Notice that you can simply run "python foo.py" as well, to produce the valuable output artifacts.

In the end, jupyter becomes just an editor of python files. A fancy editor, that allows interactive execution of pieces of code, which is great.

kortex · on July 8, 2023

> Yeah but jupyter notebooks suck at providing reproducible data science.

Why? I have no problem with reproducibility when I use a little bit of discipline.

Your workflow does indeed sound nice but also sounds like it involves way more tooling and institutional knowledge. Anywhere I can learn more about it or see the scripts you use?

steve_gh · on July 8, 2023

I completely agree that a bit of discipline does wonders. But it is not just your discipline, it is the team's discipline.

What I need to ensure is that anyone picking up a piece of analysis 3 months later can reproduce exactly what was done. I've been burnt in the past by having to go back to the original analyst and be told "oh you run this bit of this notebook, then paste the results in over here, then run that". By insisting that everything is scripted and that there are no manual steps, we get a reproducible analytics pipeline.

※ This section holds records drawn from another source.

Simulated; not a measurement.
{"formula": "HgCd3Se4", "space_group": "P-43m", "property": "point defect", "of": {"defect": "Se on Hg's site"}, "method": {"name": "HSE06 supercell at one k-point, with the atoms held where r²SCAN+rVV10 left them after a search in PBEsol, and corrected for its size", "program": "VASP 6.6.1, with our DFT code for the band gap and the permittivities, and pydefect 0.10.1 for the correction"}, "notes": ["Charges from +4 to −2 were calculated, in a supercell of 48 atoms whose images lie 10.6 Å apart. There, at one mean-value k-point, away from Γ, VASP relaxed 24 defect structures with PBEsol, and then, with r²SCAN+rVV10, the best at each charge that the defect held. A relaxation stops, often at its first step in the second functional, once it is predicted to gain under 4 meV more in the first or 8 meV in the second, and that gain is counted. One that runs out of steps may have up to 50 meV left. The size correction (after Kumagai and Oba) uses a static permittivity of 13.1.", "Only the nearest neighbours are listed, so longer bonds may be left out.", "The remaining notes are on the crystal's structure and ground state.", "Without spin–orbit coupling, a narrow gap in r²SCAN+rVV10 of a compound of Sb, Te, Hg or Tl can be too wide as well as too narrow.", "With spin–orbit coupling a gap in r²SCAN+rVV10 is usually too narrow, so it needn't be nearer the real one than the gap without."], "caution": "Some of these results are doubtful; see the notes after them.", "structure": {"cell": {"a": 6.112}, "sites": [["Hg", "1a", 0, 0, 0], ["Cd", "3c", 0, 0.5, 0.5], ["Se", "4e", 0.2516, 0.2516, 0.2516]], "relaxed_in": "r²SCAN+rVV10", "starting_structure": "a calculated one from the Alexandria database"}, "values": {"host_band_gap_eV": 1.07, "stable_charges": [2, 1, 0], "transition_levels": [{"charges": "+2/+1", "above_valence_band_eV": 0.19, "below_conduction_band_eV": 0.88}, {"charges": "+1/0", "above_valence_band_eV": 0.39, "below_conduction_band_eV": 0.67}]}, "ground_state": {"method": "r²SCAN+rVV10", "program": "our DFT code", "energy_above_hull_meV_per_atom": 9, "magnetic_order": "none"}, "notes_on_the_results": {"notes": ["VASP then ran HSE06 on four of the defect's structures and on the perfect cell, with the atoms held. Those are the states that were stable in r²SCAN or might become so, and the hybrid hasn't tested any other charge. The valence-band top is the perfect cell's highest level, moved by r²SCAN's step from its k-point to the true top, and the gap of 1.1 eV is HSE06's by our DFT code. These values leave out spin–orbit coupling, which narrows the ground state's gap by 0.11 eV.", "As the Fermi level rises through the gap, the defect's charge goes from +2 to +1, then 0. (+2/+1) lies 0.19 eV above the valence-band top and 0.88 eV below the conduction-band bottom. (+1/0) lies 0.39 eV above the valence-band top and 0.67 eV below the conduction-band bottom. No negative state was found to be stable in the gap.", "Counting from the valence-band top, the study from r²SCAN+rVV10's energies, in the same gap, has (+2/+1) at 0.16 eV; (+1/0) at 0.38 eV.", "At a charge of +2, it has 4 Se at 2.58 to 2.61 Å, where Hg had 4 Se at 2.66 Å. At a charge of +1, with one unpaired electron and 80% of the atoms' spin on two Se, it has 4 Se at 2.57 to 3.09 Å, where Hg had 4 Se at 2.66 Å, and lies 0.5 Å off the site. At a charge of 0, it has 3 Se at 2.56 to 2.61 Å, where Hg had 4 Se at 2.66 Å (of which 1 Se is now 3.41 Å away), and lies 0.9 Å off the site.", "That near the valence-band top, and at so high a charge, (+2/+1) may not lie in the gap at all, given the error of the correction for the cell's size.", "The charge +1 is stable by only 0.10 eV, which is within this method's error, so it may not be stable at all."], "on_the_method": {"known_error": "This sort of defect wasn't checked systematically, but donors' levels deeper than 0.1 eV were 0.3 eV from measured ones on average, and anion vacancies' 0.5 eV."}}, "run_times": {"this_property": ["Our DFT code, r²SCAN single point, 2 runs (8 atoms): 7 s (54 k-points) and 10 s (256 k-points) on 4 vCPUs (AMD EPYC).", "Our DFT code, r²SCAN single point with band energies, 2 runs (8 atoms, 5×5×5 k-mesh): 6 s (bands at 2 k-points) and 14 s (bands at 36 k-points) on 4 vCPUs (AMD EPYC).", "Our DFT code, HSE06 single point (8 atoms, 5×5×5 k-mesh): 26 s on 16 vCPUs (AMD EPYC).", "Our DFT code, r²SCAN single point with band energies (8 atoms, 5×5×5 k-mesh, bands at 4 k-points): 6 s on 4 vCPUs (Intel Xeon 6975P-C).", "Our DFT code, r²SCAN DFPT Γ-point phonons, permittivity and Born charges with their ground state (8 atoms, 256 k-points, further k-points of its own for the field's response): 2.3 min on 4 vCPUs (AMD EPYC 9R45).", "pydefect, finite-size charge corrections, 26 runs: 2 to 5 s each on 4 vCPUs, summing to 83 s.", "Its runs, timed or not, include those on the perfect crystal, and the semilocal search for the defect's structures."]}}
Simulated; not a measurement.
{"series": "Loss of NMe2 from M(NMe2)3(OtBu) as a radical, in the gas", "what_changes": "the central atom, M", "about": "These values are gathered from the members' own records, and the series may have further members that aren't given here. A pair of members is compared in the methods that have both. The methods disagree on it if two put it in opposite orders, each by more than any stated margin, and it's otherwise too close to tell if one is within that margin. Signs are counted likewise. A percentage is null where the mean size is within the margin. Agreement between methods doesn't show that they're right.", "quantities": [{"quantity": "the reaction's enthalpy at 298 K, in kJ/mol", "methods_and_checks": [{"for": ["Ti(NMe2)3(OtBu)", "Zr(NMe2)3(OtBu)", "Hf(NMe2)3(OtBu)"], "about": "Single points, in Gaussian bases, on PBE0-D3(BJ) structures, with shared vibrational and spin–orbit terms. CCSD(T) is in a triple-zeta basis, with MP2's correction to quadruple zeta. A member may never have been made. The check that follows covers only the members that are marked as within it. On 30 measured transition metals' bond enthalpies (nearly all to F, Cl or methyl, and none of them to Zr or Hf), ωB97M-V is off by a mean of 18 kJ/mol (4.8%), and passes the marks that were set beforehand."}, {"for": ["Si(NMe2)3(OtBu)"], "about": "Single points, in Gaussian bases, on PBE0-D3(BJ) structures, with shared vibrational and spin–orbit terms. CCSD(T) is in a triple-zeta basis, with MP2's correction to quadruple zeta. A member may never have been made. The check that follows covers only the members that are marked as within it. On 36 measured main-group bond enthalpies (nearly all to H, halogens or alkyls, and none of them to Ga or In), ωB97M-V is off by a mean of 10 kJ/mol (3.1%), and passes the marks that were set beforehand."}], "members": [{"member": "Ti(NMe2)3(OtBu)", "note": "ωB97M-V's reaction energy is 32 kJ/mol below CCSD(T)'s 351 (both electronic), so the main value is unsure.", "ωB97M-V": 308.3, "PBE0-D3(BJ)": 308.4, "r²SCAN-D4": 318.4, "ωB97M(2)": 333.1, "CCSD(T)": 340.5}, {"member": "Zr(NMe2)3(OtBu)", "ωB97M-V": 366.8, "PBE0-D3(BJ)": 350.7, "r²SCAN-D4": 340.5, "ωB97M(2)": 369.5, "CCSD(T)": 369.8}, {"member": "Hf(NMe2)3(OtBu)", "ωB97M-V": 391.3, "PBE0-D3(BJ)": 372.1, "r²SCAN-D4": 362.6, "ωB97M(2)": 394.8}, {"member": "Si(NMe2)3(OtBu)", "ωB97M-V": 426.5, "PBE0-D3(BJ)": 393.2, "r²SCAN-D4": 375.5, "ωB97M(2)": 422.8, "CCSD(T)": 420.4}], "agreement": {"margin": 4.0, "all methods": {"on_each_member's_sign": {"agree": 4, "disagree": 0}, "on_each_pair's_order": {"agree": 6, "disagree": 0}}, "PBE0-D3(BJ) against ωB97M-V": {"on_each_member's_sign": {"agree": 4, "disagree": 0}, "on_each_pair's_order": {"agree": 6, "disagree": 0}, "mean_difference": -17.1, "mean_absolute_difference_as_percent_of_the_mean_size": 4.6, "mean_absolute_difference_in_changes_between_members_as_percent_of_their_mean_size": 27.2}, "r²SCAN-D4 against ωB97M-V": {"on_each_member's_sign": {"agree": 4, "disagree": 0}, "on_each_pair's_order": {"agree": 6, "disagree": 0}, "mean_difference": -24.0, "mean_absolute_difference_as_percent_of_the_mean_size": 7.8, "mean_absolute_difference_in_changes_between_members_as_percent_of_their_mean_size": 49.0}, "ωB97M(2) against ωB97M-V": {"on_each_member's_sign": {"agree": 4, "disagree": 0}, "on_each_pair's_order": {"agree": 6, "disagree": 0}, "mean_difference": 6.83, "mean_absolute_difference_as_percent_of_the_mean_size": 2.3, "mean_absolute_difference_in_changes_between_members_as_percent_of_their_mean_size": 22.8}, "CCSD(T) against ωB97M-V": {"on_each_member's_sign": {"agree": 3, "disagree": 0}, "on_each_pair's_order": {"agree": 3, "disagree": 0}, "mean_difference": 9.7, "mean_absolute_difference_as_percent_of_the_mean_size": 3.7, "mean_absolute_difference_in_changes_between_members_as_percent_of_their_mean_size": 32.4}}}, {"quantity": "the length of the bond that breaks, in Å", "methods_and_checks": ["Relaxed in PBE0-D3(BJ), in the DFT code. On 33 measured gas-phase bond lengths, PBE0-D3(BJ) is off by a mean of 0.009 Å (0.5%), and passes the marks that were set beforehand."], "members": [{"member": "Ti(NMe2)3(OtBu)", "PBE0-D3(BJ)": 1.899}, {"member": "Zr(NMe2)3(OtBu)", "PBE0-D3(BJ)": 2.047}, {"member": "Hf(NMe2)3(OtBu)", "PBE0-D3(BJ)": 2.035}, {"member": "Si(NMe2)3(OtBu)", "PBE0-D3(BJ)": 1.719}]}]}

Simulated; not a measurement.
{"formula": "In0.489Ga0.511As", "space_group": "F-43m", "property": "random alloy", "of": {"alloy": "In1-xGaxAs", "x": 0.511}, "method": {"name": "r²SCAN+rVV10 on a special quasirandom cell of 90 atoms, at 0 K and without the entropy of mixing; the gap is HSE06's without spin–orbit coupling, self-consistent on one k-point, plus what a dense mesh adds in the end members, and with degenerate band edges averaged", "program": "The DFT code, and icet 4.0 for the arrangement", "known_error": "In our tests on 14 alloys of tetrahedral semiconductors, the gap (with spin–orbit coupling, where that was calculated) was on average 0.2 eV narrower than the measured one (mostly at low temperature); outside the nitrides the bowing was on average 0.1 eV off, and usually too small; and six alloys' interaction parameters lay on average 0.03 eV from those fitted to phase diagrams, usually above."}, "notes": ["The gap with spin–orbit coupling is HSE06's, less the 0.10 eV that the coupling takes from the end members' gaps in r²SCAN+rVV10, in proportion.", "The distances are means over each shared site's 4 nearest atoms.", "The formation energy is relative to fcc In, α-Ga and grey As.", "Our list of phases has no other structure of this formula, so none was compared."], "structure": {"cell": {"a": 5.858}, "sites": [[{"In": 0.489, "Ga": 0.511}, "4a", 0, 0, 0], ["As", "4c", 0.25, 0.25, 0.25]], "relaxed_in": "r²SCAN+rVV10", "starting_structure": "one between the relaxed InAs and GaAs, both begun in the structure of InAs, which is a measured one from the Crystallography Open Database"}, "values": {"band_gap_eV": 0.81, "band_gap_with_spin_orbit_eV": 0.71, "gap_type": "direct", "valence_top_at": "Γ", "conduction_bottom_at": "Γ", "bowing_at_this_x_eV": 0.54, "end_members_gaps_in_this_structure_eV": {"InAs": 0.43, "GaAs": 1.45}, "mixing_energy_meV_per_atom": 18.1, "interaction_parameter_eV_per_shared_site": 0.145, "formation_energy_eV_per_atom": -0.383, "density_g_per_cm3": 5.51, "volume_Å3_per_atom": 25.13, "volume_above_vegards_law_percent": -0.1, "mean_nearest_neighbour_distances_Å": {"In–As": 2.61, "Ga–As": 2.47}}, "ground_state": {"method": "r²SCAN+rVV10", "program": "dft", "energy_above_hull_meV_per_atom": 18}, "notes_on_the_results": {"notes": ["The structure is the supercell's average, in InAs's symmetry, and the atoms lie up to 0.24 Å from its sites. A learned potential took the relaxation's first steps, and DFT finished it."]}, "run_times": {"this_property": ["The learned potential PET-MAD, first guess at the structure, which DFT may not use, 2 runs (2 atoms): 10 to 12 s each on 4 vCPUs.", "r²SCAN+rVV10 single point, 8 runs (2 atoms): from 2 s (6×6×6 k-mesh, light settings) to 12 s (6×6×6 k-mesh, spin-polarised) on 4 vCPUs, summing to 37 s.", "r²SCAN+rVV10 relaxation, 2 runs (2 atoms, 4 steps): 4 s (7×7×7 k-mesh) and 22 s (12×12×12 k-mesh) on 4 vCPUs.", "r²SCAN+rVV10 relaxation (90 atoms, 2×2×2 k-mesh, 4 steps): 16 min on 16 vCPUs (Intel Xeon).", "r²SCAN+rVV10 single point with band energies, 7 runs (2 atoms): from 1 s (6×6×6 k-mesh, bands at 2 k-points) to 5 s (7×7×7 k-mesh, bands at 8 k-points) on 4 vCPUs, summing to 20 s.", "r²SCAN+rVV10 single point with band energies (90 atoms, 1 k-point, bands at 5 k-points): 9.0 min on 16 vCPUs (AMD EPYC).", "The learned potential PET-MAD, relaxations of the shaken end members, with the choice of their supercell (90 atoms): 44 s on 4 vCPUs (AMD EPYC).", "HSE06 single point with band energies, 4 runs (2 atoms, bands at 4 k-points): from 11 s to 23 s (both of those: 7×7×7 k-mesh) on 16 vCPUs (AMD EPYC), summing to 71 s.", "icet and the learned potential PET-MAD, search for a special quasirandom structure, and its relaxation to start DFT from (90 atoms): 29 s on 4 vCPUs (Intel Xeon).", "r²SCAN+rVV10+SOC single point with band energies, 2 runs (2 atoms, 45 k-points, bands at 4 k-points): 6 s each on 4 vCPUs (AMD EPYC).", "HSE06 single point with unfolded bands (90 atoms, 1 k-point, bands at 2 k-points): 29 min on 32 vCPUs (AMD EPYC).", "Together these used 23 vCPU-hours.", "Its runs, timed or not, include those on its pure end members."]}}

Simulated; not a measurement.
{"formula": "Pd9Pt2Ag", "space_group": "P4/mmm", "property": "electric field gradients and quadrupole couplings", "method": {"name": "r²SCAN", "program": "our DFT code", "known_error": "In our tests on 74 crystals, none a known magnet or with a U, 83 quadrupole couplings lay typically 10% from the measured ones, but small ones can be far off, and in four salts with nearly degenerate d orbitals Fe's Mössbauer splittings were mostly 1.6 to 3 times too large."}, "notes": ["The gradients are for atoms at rest. Vzz is the tensor's principal value of largest size. A coupling is the size of eQVzz/h, for the isotope's tabulated quadrupole moment Q (Stone, IAEA, INDC(NDS)-0833, 2021). A site's number counts its element's sites in the structure's order. The gradients are calculated with harder PAW data than usual, which can change the gradients at elements other than Pt by about a tenth.", "Spin–orbit coupling is left out, which can move the gradients at and beside Pt. In our tests it moved some heavy elements' by next to nothing, and Bi's in Bi₂Se₃ by over half.", "The gradients are those of the magnetic state, whose order, uneven filling of the orbitals or slight distortion can give a site a gradient or an asymmetry that the structure's symmetry forbids. Where it makes a site's atoms differ, the largest is given. An NQR line leaves out the hyperfine field of that order, which would split it.", "The remaining notes are on the crystal's structure and ground state.", "The magnetic orders were compared without spin–orbit coupling, which is strong on Pt, and can change which is lowest."], "caution": "Some of these results are doubtful; see the notes after them.", "values": {"sites": {"Pd1": {"Vzz_1e21_V_per_m2": 2.45, "asymmetry": 0.0, "isotope": "105Pd", "quadrupole_coupling_size_MHz": 39.0, "highest_NQR_line_MHz": 11.7}, "Pd2": {"Vzz_1e21_V_per_m2": null}, "Pd3": {"Vzz_1e21_V_per_m2": -1.73, "asymmetry": 0.0, "isotope": "105Pd", "quadrupole_coupling_size_MHz": 27.6, "highest_NQR_line_MHz": 8.29}, "Pd4": {"Vzz_1e21_V_per_m2": 0.89, "asymmetry": 0.82, "isotope": "105Pd", "quadrupole_coupling_size_MHz": 14.2, "highest_NQR_line_MHz": 3.86}, "Ag": {"Vzz_1e21_V_per_m2": 0.99, "asymmetry": 0.0}}}, "structure": {"cell": {"a": 3.918, "c": 11.854}, "sites": [["Pd", "1a", 0, 0, 0], ["Pd", "2e", 0, 0.5, 0.5], ["Pd", "2g", 0, 0, 0.334], ["Pd", "4i", 0, 0.5, 0.1695], ["Pt", "2h", 0.5, 0.5, 0.3359], ["Ag", "1c", 0.5, 0.5, 0]], "relaxed_in": "r²SCAN", "starting_structure": "a calculated one from the Alexandria database"}, "ground_state": {"method": "r²SCAN", "program": "our DFT code", "energy_above_hull_meV_per_atom": 15, "magnetic_order": "ferromagnetic", "kind_of_order_is_decided_in_this_method": false}, "notes_on_the_results": {"notes": ["In 10²¹ V/m², Vzz comes out as −1.29 (asymmetry 0.02) at Pd2. That isn't given as a value, since it changes much with the k-points.", "By Löwdin's projections, Pt's d orbitals hold 8.98 electrons, and dxy + dx²−y² − (dxz + dyz)/2 − dz² is −0.01, with z along the axis of Vzz. These counts move charge from anions to cations, so they compare only between sites with like neighbours, and to about 0.03 electron. A positive imbalance makes Vzz more positive, but uneven p orbitals, which aren't counted, often outweigh it.", "The gradient at Pd1, Pd3, Pd4 and Pt is what is left of large parts that cancel. In our repeats of gradients over 0.3 × 10²¹ V/m² that passed our other checks, our DFT code's and VASP's sizes differed by over a quarter at 3 of 36 sites of Pd and 12 of 55 of Pt.", "At Pd1, Pd3, Pd4 and Ag, a coarser mesh of k-points may change the gradient by up to a quarter, or by 0.04 × 10²¹ V/m² where it is small.", "Where the asymmetry is near 1, Vzz's sign and axis say little.", "The remaining notes are on the crystal's structure and ground state.", "The magnetic order is undecided, since the lowest states are too close to rank with confidence. DFT often gives a metal weak moments that the real one lacks, so this one's may not be real.", "Spin–orbit coupling takes the ground state's largest spin moment from 0.46 to 0.22 μB."]}, "run_times": {"this_property": ["Our DFT code, r²SCAN single point with electric field gradients, 2 runs (12 atoms, spin-polarised, 800 eV cutoff): 79 s (486 k-points) and 1.9 min (1,014 k-points) on 16 vCPUs (AMD EPYC).", "Our DFT code, r²SCAN single point (12 atoms, 648 k-points, spin-polarised): 42 s on 16 vCPUs (AMD EPYC).", "Together these used 62 vCPU-minutes."]}}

The starting point for our methodology is the book "Guerilla Analytics" by Enda Ridge. It's worth reading.

kevinskii · on July 7, 2023

I agree with the OP. VS Code using the Jupyter protocol is superior to notebooks in almost every respect in my experience. It gives you an excellent debugger, the ability to track changes in Git without any modification, and you can also run as a regular Python script.

esafak · on July 7, 2023

Jupyter offers nothing that Mathcad and Mathematica didn't in the 80s. We should be using open source, git-friendly file formats so we can edit them collaboratively in our editor of choice; e.g., our IDEs. We are not using it wrong; Jupyter notebooks reflect an archaic product philosophy and way of working. Kill it with fire.

sdfghswe · on July 7, 2023

> It sounds like you are using the tool wrong. Jupyter notebooks are strictly superior to anything else (namely: code only, spreadsheets, matlab/octave) at their primary use case, which is interactive data science (writing code to manipulate some data, while actively revising the code, or sharing the results of that code with others).

> Nothing even comes close. There's a reason it's dominant in the data science field.

> Your workflow works for you but the jupyter workflow works for millions of students, data scientists, and even developers. Heck I even know all the ways to avoid jupyter, and I still use it often, because it's so convenient.

Copy pasting your comment here so when you eventually delete it people can still see the ignorance.

You have absolutely no clue what you're talking about. Worse, it seems like you didn't read what you're responding to.